Testing Conditional Independence
Conditional Independence Graph
Let \(X=(X_1,\dots,X_m)\) have distribution \(P_X\).
The conditional independence graph \(G_X=(V,E)\) has \(V=\{1,\dots,m\}, \quad \{v,w\}\in E\;\Longleftrightarrow\;X_v\;\perp\!\!\!\perp\;X_w\;\bigm|\;X_{V\setminus\{v,w\}}.\) In the Gaussian case this is also called the concentration graph and—assuming the intersection axiom holds—\(G_X\) is the smallest undirected graph whose Markov model \(M(G_X)\) contains \(P_X\).
Structure Learning via Hypothesis Testing
For each pair \(\{v,w\}\), test \(H^0_{vw}: X_v\indep X_w\mid X_{V\setminus\{v,w\}} \quad\text{vs.}\quad H^1_{vw}: X_v\not\indep X_w\mid X_{V\setminus\{v,w\}}.\) Rejecting \(H^0_{vw}\) leads to inclusion of edge \(\{v,w\}\) in \(\hat G\); multiple‐testing adjustments control overall error rates.

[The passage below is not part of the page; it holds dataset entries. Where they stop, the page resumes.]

Calculations on the Ti_Hf–O_i pair in baddeleyite-type HfO2 (q = 0, 3-coordinate O site, point group C1) with RPBE at r2SCAN's lattice yield an O–O bond length at the defect of 1.494 Å.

Calculated properties

Formula  Symmetry  System  Functional  Remark  Result  experimental value
CaPt₄Si₂  Pnma  (001) face  r2SCAN  -  E_surf 1.11 J m-2  -
CsNdCdTe₃  Cmcm  -  HSE06+D3  4f levels left out  calculated Eg 1.98 eV  -
Cs₃Cu₂Br₆  I4/mmm  -  r2SCAN  -  calculated density 4.38 g/cm^3; signed distance to the hull of all other phases (positive above) 24 meV atom⁻¹; E_coh 2.92 eV per atom; N(EF) 0.13 per eV per atom  -
Mg₇Hg₈CdO₁₆  C2/m  -  B3LYP  -  calculated fundamental gap including spin–orbit effects 3.56 eV; calculated density 7.80 g/cm^3; signed distance to the hull of all other phases (positive above) 17 meV atom⁻¹  -
beta-sodium diuranate  -  (221̄) face  r2SCAN  -  E_surf 0.55 J m-2  -
MoIn₃Al₈Sb₁₂  P1  -  r2SCAN+rVV10  -  bulk modulus B 53 GPa  -
HgCd₂Se₃  Cc  -  r2SCAN+rVV10  -  calculated density 6.41 g/cm^3; signed distance to the hull of all other phases (positive above) 12 meV atom⁻¹; E_coh 2.47 eV per atom  -
ramsdellite titanium dioxide  -  NSP calculation  r2SCAN+U  -  calculated density 3.87 g/cm^3  TiO2 (TiO2-R (ramsdellite), Pnma): density 3.87 g/cm³
Sc₂₃Al₄₀AsO₉₆  C222  -  HSE06  -  calculated fundamental gap including spin–orbit effects 5.02 eV  -
SrPdF₅  C2/c  -  HSE06  -  calculated Eg 2.93 eV  -
Ba3Pt  Cmmm  (010) surface  r2SCAN  -  E_surf 0.19 J m-2  -
Na2Y(CO3)F3  Pbca  -  HSE06  -  calculated Eg 7.47 eV  -
Cu₁₆Fe₈SbSi₇Se₃₂  C2  -  r2SCAN  -  V/N 21.4 Å³ per atom  -
Fe₈Ni  R3̄  -  r2SCAN  -  bulk modulus B 186 GPa  -
Pt₃Sn₂Sb₄  Pm  -  r2SCAN  -  magnetic moment per atom 0.00 μB per atom  -
Zr₃AlC₂  P3̄m1  -  r2SCAN+rVV10  -  calculated density 5.67 g/cm^3; signed distance to the hull of all other phases (positive above) 35 meV atom⁻¹; E_coh 7.04 eV per atom; N(EF) 0.24 per eV per atom  Zr3AlC2 (P63/mmc): density 5.77 g/cm³ (theoretical density from lattice parameters)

compound	symmetry	case	lab value	functional	result
LaTiTaO6	P-31c	-	-	r2SCAN meta-GGA	D_calc 6.33 g/cm^3; energy relative to competing phases 21 meV atom⁻¹; atomization energy per atom 7.19 eV/atom
VFeO₃	Pna2₁	-	-	r2SCAN+U	D_calc 4.81 g/cm^3; energy relative to competing phases 29 meV atom⁻¹
AlAuLu	P6̄m2	spin-paired calculation	-	r2SCAN meta-GGA	D_calc 11.04 g/cm^3; atomization energy per atom 4.58 eV/atom; total density of states (TDOS) at E_F 0.32 per eV per atom
Fe₂O₃	Pnma	-	Fe2O3 (R-3c): density 5.25 g/cm³ (288 to 293 K), cohesive energy 4.98 eV per atom	DFT (PBE)	D_calc 3.07 g/cm^3; energy relative to competing phases 27 meV atom⁻¹; atomization energy per atom 5.09 eV/atom
cubic perovskite TiBaO₃	-	-	density 6.017 g/cm³ (cubic, above 393 K)	DFT (PBE)	D_calc 5.96 g/cm^3; energy relative to competing phases 13 meV atom⁻¹; atomization energy per atom 6.40 eV/atom
ZnTaTi₂C₂	P6₃/mmc	-	-	r2SCAN meta-GGA	D_calc 7.86 g/cm^3; energy relative to competing phases 31 meV atom⁻¹; total density of states (TDOS) at E_F 0.44 per eV per atom
Ni₂Mg₄CuO₈	P1̄	-	-	r2SCAN+U	D_calc 4.65 g/cm^3; energy relative to competing phases 37 meV atom⁻¹
CoFeTi₂	Fm3̄m	-	-	r2SCAN meta-GGA	D_calc 6.60 g/cm^3; energy relative to competing phases -1 meV atom⁻¹; atomization energy per atom 5.01 eV/atom; total density of states (TDOS) at E_F 0.44 per eV per atom
Sc₄Ba₃F₁₈	R3	spin-paired calculation	-	r2SCAN meta-GGA	D_calc 4.19 g/cm^3; atomization energy per atom 5.76 eV/atom
AuLi₅O₄	C2/m	-	-	DFT (PBE)	D_calc 4.69 g/cm^3; energy relative to competing phases -17 meV atom⁻¹; atomization energy per atom 3.90 eV/atom
Cu₂KClF₅	Ima2	-	-	r2SCAN+rVV10	D_calc 3.50 g/cm^3; atomization energy per atom 3.61 eV/atom; total density of states (TDOS) at E_F 0.185 per eV per atom
rock-salt NbC	Fm-3m	-	density 7.6 g/cm³ (rock-salt), cohesive energy 1570 kJ/mol, or 8.136 eV per atom (B1)	DFT (PBE)	D_calc 7.72 g/cm^3; atomization energy per atom 7.97 eV/atom; total density of states (TDOS) at E_F 0.37 per eV per atom
CoSrH₃	Pm3̄m	-	-	r2SCAN meta-GGA	D_calc 4.94 g/cm^3; energy relative to competing phases 47 meV atom⁻¹; atomization energy per atom 3.17 eV/atom
NiNa₂O₂	C2/m	-	-	r2SCAN+rVV10	D_calc 3.98 g/cm^3; energy relative to competing phases 9 meV atom⁻¹; atomization energy per atom 3.98 eV/atom
KSr2NbS5	I4/mcm	-	-	r2SCAN meta-GGA	D_calc 3.27 g/cm^3
RuMgLaSrO₆	R3	-	-	r2SCAN meta-GGA	D_calc 6.09 g/cm^3; energy relative to competing phases -18 meV atom⁻¹; atomization energy per atom 5.76 eV/atom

Simulation summary

Within r2SCAN+rVV10, a (110)-cut slab of B1-MgO (Fm-3m) with 10 cationic layers and vacuum on both sides (2×2 in-plane cell, NH takes the place of 2 of the oxygen atoms per 50 Å² of each surface) (remark: not checked against measurements; sensitive to the arrangement of H) is found to have an effective coordination number (ECN) in cation layer 1, counting from the face with higher E_vac of 3.9, an effective coordination number (ECN) in cation layer 2, counting from the face with higher E_vac of 5.9, an effective coordination number (ECN) in cation layer 3, counting from the face with higher E_vac of 6.0, an effective coordination number (ECN) in cation layer 4, counting from the face with higher E_vac of 6.0, an effective coordination number (ECN) in cation layer 5, counting from the face with higher E_vac of 6.0 and an effective coordination number (ECN) in cation layer 6, counting from the face with higher E_vac of 6.0. Within r2SCAN+rVV10, a free-standing (001) film of 10 cation layers cut from rutile (P42/mnm) TiO2 (2×2 cell, with 2 NH3 taken up on each face per 84 Å² cell) (remark: not checked against measurements) is found to have an ECoN in cation layer 1 from the surface (mean of both sides) of 4.1, an ECoN in cation layer 2 from the surface (mean of both sides) of 4.6, an ECoN in cation layer 3 from the surface (mean of both sides) of 5.5, an ECoN in cation layer 4 from the surface (mean of both sides) of 5.5 and an ECoN in cation layer 5 from the surface (mean of both sides) of 5.7. Within r2SCAN+rVV10, a vacuum-separated HfO₂ (100) slab containing 5 cation planes and constructed from the nonpolar orthorhombic structure (space group Pbcn) (clean slab, indexed to a 4.9 × 5.7 × 5.2 Å bulk cell) (remark: not checked against measurements) is found to have an ECoN in cation layer 1 from the surface (mean of both sides) of 4.7, an ECoN in cation layer 2 from the surface (mean of both sides) of 5.9 and an ECoN in cation layer 3 from the surface (mean of both sides) of 5.9. a freestanding Hf₀.₅Zr₀.₅O₂ membrane with (100) faces and 8 cation layers, derived from the tetragonal P42/nmc polymorph (cations ordered in alternating Hf and Zr planes, 5 H₂O added to each face of the 37 Å² surface cell, Miller indices for a 3.6 × 3.6 × 5.2 Å cell) was studied in r2SCAN+rVV10 (remark: not checked against measurements; some molecules are loosely bound and turn easily; sensitive to the arrangement of H), where its effective coordination number (ECN) in cation layer 1, counting from the face with higher E_vac equals 5.9, its effective coordination number (ECN) in cation layer 2, counting from the face with higher E_vac equals 7.0, its effective coordination number (ECN) in cation layer 3, counting from the face with higher E_vac equals 6.8, its effective coordination number (ECN) in cation layer 4, counting from the face with higher E_vac equals 6.8, its effective coordination number (ECN) in cation layer 5, counting from the face with higher E_vac equals 6.7 and its effective coordination number (ECN) in cation layer 6, counting from the face with higher E_vac equals 6.5. a freestanding (100)-oriented antipolar Pbca ZrO₂ thin film with a thickness of 3 cation layers (clean slab, indexed to a 10.1 × 5.3 × 5.1 Å bulk cell) was studied in r2SCAN+rVV10 (remark: not checked against measurements; it may have no barrier to the lower form; only metastable), where its effective coordination number (ECN) in cation layer 1, counting from the face with higher E_vac equals 4.4, its effective coordination number (ECN) in cation layer 2, counting from the face with higher E_vac equals 6.6 and its effective coordination number (ECN) in cation layer 3, counting from the face with higher E_vac equals 5.2.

Simulation summary

Crystal & Case & Method & Remark & Result \\
\hline
reaction 3 Rh(CH2CHCH2)(CO)2(g) + 8 SiH3Cl(g) → Rh3Si4(s) + 3 CH3CHCH2(g) + 4 SiCl2(g) + 6 CO(g) + 21/2 H2(g) & - & optB88-vdW//rev-vdW-DF2 & this method missed its lab check, putting depositions too far uphill & reaction energy (electronic) 2.13 eV; Gibbs reaction energy at 200 °C, all gases at 1 bar each -5.92 eV; Gibbs reaction energy at 300 °C, all gases at 1 bar each -7.47 eV; Gibbs reaction energy at 400 °C, all gases at 1 bar each -9.01 eV \\
non-crystalline InGaZnO4 formed by cooling at 3 kelvin per picosecond & O atom (bonded to 1 In and 3 Zn; 3.18 Å from the defect) at interstitial H (charge +1; as a hydroxyl; nearest metals Zn at 2.3 Å, In at 2.7 Å, In at 2.7 Å, In at 2.8 Å and Zn at 3.0 Å) & LAK on r2SCAN geometries & such values missed their lab check; a learned potential made the glass & ¹⁷O QCC (C_Q) -2.51 MHz \\
vdW bilayer of InSe with zero twist angle and AbbA BccB stacking & compressed along the stacking direction at 2 GPa, stacking written bottom first, anions in caps & optB86b-vdW & not checked against measurements & energy of the valence band top measured from the vacuum level above -5.705 eV; E_C − E_vac,top -4.792 eV \\
mono-H-terminated Si(111), one H per top-layer Si & etch step (*Si)SiHF2 → *SiF + SiHF(g) (SiHF leaving), surface area of 1.15 nm² per cell & rev-vdW-DF2//r2SCAN+rVV10 & r2SCAN+rVV10 missed its lab check on desorption & reaction energy to the separated products 2.60 eV \\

DFT results

PBEsol+D4 gives the (110) surface plane of ordered Zn0.5Cd0.5O (space group No. 123) (slab thickness = 9.2 Å) a surface energy of 0.75 J/m².
DFT (PBE) gives the (11-20) surface plane of ordered Sc0.5Al0.5N (space group No. 166) (slab thickness = 9.2 Å) a surface energy of 2.50 J/m².
DFT (PBEsol) gives the (0001) surface plane of hexagonal sodium antimonide (space group No. 194) (slab thickness = 9.5 Å) (remark: doubtful: it includes the strain energy of another functional's geometry) a surface energy of 0.28 J/m².
DFT (PBE) gives the (111) surface plane of tungsten (W) (slab thickness = 7.3 Å) (remark: doubtful: it includes the strain energy of another functional's geometry) a surface energy of 3.72 J/m². In experiments on W (Im-3m), the mean surface energy is 2.8 J/m² (solid-vapor surface).
revPBE+D3 gives the (11-20) surface plane of KMgAs (potassium magnesium arsenide) (space group No. 186) (slab thickness = 6.7 Å) (remark: doubtful: it includes the strain energy of another functional's geometry) a surface energy of 0.60 J/m².
DFT (PBE) predicts that the (010) surface plane of ordered Ta0.5Nb0.5P (space group No. 44) (slab thickness = 8.4 Å) has a surface energy of 2.72 J/m².
r2SCAN meta-GGA predicts that the (001) surface plane of rocksalt indium phosphide (slab thickness = 13.6 Å) has a surface energy of 0.45 J/m². Measurements on InP (F-43m) find a surface energy of 0.86 J/m² ((110) face, fracture surface energy).
PET-MAD-S 1.6 (machine-learned potential) gives the (10-10) surface plane of wurtzite aluminum arsenide (space group No. 186) (slab thickness = 14.0 Å) a surface energy of 0.75 J/m².
MACE-MPA-0 (machine-learned potential) gives the (001) surface plane of HfSnO4 (hafnium tin oxide) (space group No. 14) (slab thickness = 10.8 Å) a surface energy of 1.33 J/m².
PET-OMAD-S (machine-learned potential) predicts that the (10-10) surface of delafossite CuInO2 (space group R-3m) (5.8 Å film) has a surface energy of 1.32 J/m².
DFT (PBEsol) predicts that the (11-20) surface plane of ordered MnSe0.5Te0.5 (space group No. 160) (slab thickness = 8.5 Å) (remark: not the ground state) has a surface energy of 0.39 J/m².
DFT (PBE) gives the (11-20) surface plane of Al3AsSb2 (space group No. 156) (slab thickness = 4.2 Å) (remark: doubtful: it includes the strain energy of another functional's geometry) a surface energy of 0.48 J/m².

Gaussian Conditional Independence Test
Assume \(X^{(1)},\dots,X^{(n)}\overset{iid}{\sim}N_m(\mu,\Sigma)\) with empirical covariance \(S\). Then \(X_v\perp\!\!\!\perp X_w\mid X_{V\setminus\{v,w\}} \;\Longleftrightarrow\; \omega_{vw}=0, \quad \omega_{vw}=-\frac{(\Sigma^{-1})_{vw}}{\sqrt{(\Sigma^{-1})_{vv}(\Sigma^{-1})_{ww}}}.\) A consistent estimator is the sample partial correlation \(r_{vw} =\frac{(S^{-1})_{vw}}{\sqrt{(S^{-1})_{vv}(S^{-1})_{ww}}},\) for which under \(H^0\) one may use either a \(t\)-test \(r_{vw}\sqrt{(n-m)/(1-r_{vw}^2)}\sim t_{n-m}\) or a Fisher \(z\)-transform \(z(r_{vw})\approx N(0,1)\)
Information Criteria
Instead of testing, one may select \(G\) by optimizing a penalized‐likelihood score. For model \(M(G)\) and data \(X\), \(\mathrm{BIC}(G) =2\sup_{P\in M(G)}\log L(P) \;-\;\dim(M(G))\log n.\) Maximizing BIC over all \(G\) is feasible for small \(m\); for larger \(m\), greedy or stepwise search (or stronger penalties like extended BIC) is used
Neighborhood Selection
Pseudo‐Likelihood Approach
For each node \(v\), regress \(X_v\) on the other variables \(X_{V\setminus\{v\}}\) (e.g. linear for Gaussian, logistic for binary). Use \(\ell_1\)‐penalized variable selection (Lasso) to estimate \(\widehat{\mathrm{ne}}(v)\). Combine local neighborhoods via AND/OR rules: \(\widehat{\mathrm{ne}}_{\mathrm{AND}}(v) =\{w: w\in\widehat{\mathrm{ne}}(v)\;\wedge\;v\in\widehat{\mathrm{ne}}(w)\}, \quad \widehat{\mathrm{ne}}_{\mathrm{OR}}(v) =\{w: w\in\widehat{\mathrm{ne}}(v)\;\vee\;v\in\widehat{\mathrm{ne}}(w)\}.\)
Chow–Liu Algorithm
Tree‐Structured Model:
When \(G\) is a tree, the joint density factorizes as \(f(x) =\prod_{\{v,w\}\in E}\frac{f(x_v,x_w)}{f(x_v)f(x_w)} \prod_{v\in V}f(x_v).\) The MLE tree maximizes \(\sum_{\{v,w\}\in E} \widehat I(v,w), \quad \widehat I(v,w) =\sum_{i_v,i_w}\hat p(i_v,i_w)\,\log\frac{\hat p(i_v,i_w)}{\hat p(i_v)\,\hat p(i_w)},\) i.e. a maximum‐weight spanning tree with weights \(\widehat I(v,w)\). By Kruskal’s or Prim’s algorithm this is \(O(m^2\log m)\).
Gaussian Case:
For Gaussian data one shows \(\widehat I(v,w)=\tfrac12\log(1-r_{vw}^2)\), so the same spanning‐tree approach with edge weight \(\lvert r_{vw}\rvert\) recovers the MLE tree.
Bayesian Approaches
Bayesian methods place priors on \(G\) and/or parameters and compute posterior probabilities for edges or graphs.